To whom is author Edgar Allan Poe referring in the first paragraph of "The Cask of Amontillado" when he says "you"?
The first few sentences in the paragraph are:
"THE thousand injuries of Fortunato I had borne as I best could, but when he ventured upon insult I vowed revenge. You, who so well know the nature of my soul, will not suppose, however, that gave utterance to a threat. At length I would be avenged; this was a point definitely, settled --but the very definitiveness with which it was resolved precluded the idea of risk."
Solipsism is the philosophical idea that the only thing knowable is one’s own self. In other words, everything a person experiences may be only a projection of his or her own consciousness, a product of the imagination, regardless of how alien, or vivid, or traumatic that experience or perception might be.
Some modern writers have played with the concept of solipsism by writing poems and fiction in which they completely neglect exposition and description on the assumption that they can only be addressing themselves and already know such things. The influence of the concept of solipsism can be detected in such writers as Gertrude Stein, Ernest Hemingway, T. S. Eliot, James Joyce, and Franz Kafka.
Many readers have wondered whom Montresor is addressing as “You, who so well know the nature of my soul” in his short story “The Cask of Amontillado.” It seems possible, especially in view of the narrator’s advanced age, that he is in effect talking to himself. He was a lonely, friendless man when he committed the murder of Fortunato, and he is writing about it fifty years after the event. How could he still have a friend in whom he could confide such a terrible secret? He may have gotten into the habit of easing his loneliness by keeping a diary. Many people form strong attachments to their diaries over the years and will write the entries as if they are talking to a friend and confidant.
If the “You, who so well know the nature of my soul” is actually Montresor himself, this would help to answer some of the other questions that have been raised about this story. For example, many have asked why there is no information about the “thousand injuries” Montresor claims to have suffered at the hands of the man he killed. If his reader, who is himself, knows about these thousand injuries, there is no need to describe them.
Montresor makes it clear, especially in the third paragraph of the story, that he considers himself French and not Italian. Yet he does not explain how it comes about that his family has been living in Italy for hundreds of years. He doesn’t even name the city he lives in, since this would be something his reader, himself, already knows. That city can only be Venice. The accumulation of bones in the catacombs may not be those of the Montresor family. Montresor may not even own the palazzo he lives in but is only a tenant and has to occupy the property “as is,” bones and all. There are many unanswered, but not unanswerable, questions in Poe’s story.
Ernest Hemingway, who must have been influenced directly or indirectly as a fiction writer by the great Edgar Allan Poe, wrote in Death in the Afternoon:
If a writer of prose knows enough of what he is writing about he may omit things that he knows and the reader, if the writer is writing truly enough, will have a feeling of those things as strongly as though the writer had stated them.
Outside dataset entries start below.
Calculated properties

| crystal | case | method | remark | B 1s core-electron binding energy (CEBE) from the adsorbate-free substrate's vacuum level on a scale anchored to one measured line [eV] |
|---|---|---|---|---|
| (101) surface of α-cristobalite SiO$_2$ with a single-silanol density of 4.9 nm⁻² | B atom (bonded to 3 F, and to O of the surface) of intact adsorbed BF3, 0.61 nm⁻² coverage | PBEsol ΔSCF on r2SCAN+rVV10 geometries | its lab check passed, but had no case like this | 200.53 |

## bare Cu(111), reaction SiH2(NEt2)2 → SiH(NEt2)2* + H* (SiH2(NEt2)2 = bis(diethylamino)silane), 1.48 nm² cell
optB88-vdW//r2SCAN+rVV10 results
remark: r2SCAN+rVV10 missed its lab check on barriers
activation energy from the adsorbed state: 0.11 eV
apparent barrier (transition state vs. separated reactants): -1.08 eV

## melt-quenched amorphous InGaZnO4 (quench rate 3 K/ps), In atom (bonded to 5 O; 3.61 Å from the defect) at an O vacancy holding one H (charge -1; as H on metal; the missing O was bonded to 1 In, 1 Ga and 1 Zn; nearest metals In at 1.7 Å, Ga at 1.8 Å, Zn at 2.1 Å, Zn at 2.8 Å and Ga at 3.1 Å)
HSE06 on r2SCAN geometries results
remark: such values missed their lab check, which had only other elements; a learned potential made the glass; metals trap two of the electrons, and in HSE06 such forms are almost never as stable as charge +1
¹¹⁵In quadrupolar coupling constant C_Q: 438 MHz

The dignity of movement of an ice-berg is due to only one-eighth of it being above water.
I don't believe author Edgar Allan Poe ever identified the "you" to whom Montresor addressed throughout the story. It is clear that the story is being told many years in the future, since at the end of the story we are told that
For the half of a century no mortal has disturbed them [the remains of Fortunato].
Montresor is obviously telling his story to someone quite close or familiar to him, since he addresses the listener as
You, who so well know the nature of my soul...
Montresor has never before revealed his dark secret, and it is only 50 years later that he has decided to tell his story. Could it be a close relative, like a son or grandson, to whom Montresor is disclosing his perfect crime? Or could it be a priest or pastor to whom he is confessing, possibly on his deathbed? The unidentified listener "does not appear to respond in any way as Montresor delivers a long monologue," nor does Montresor vary his matter-of-fact narration.
The most striking thing about Montresor's voice, in fact, is its uninterrupted calm and confidence. He tells the story from beginning to end with no diversion, no explanation, and no emotion.
It is clear that Montresor is not simply addressing the reader of the story, but an unknown acquaintance to whom he has decided to tell his macabre tale--without a hint of remorse or guilty conscience.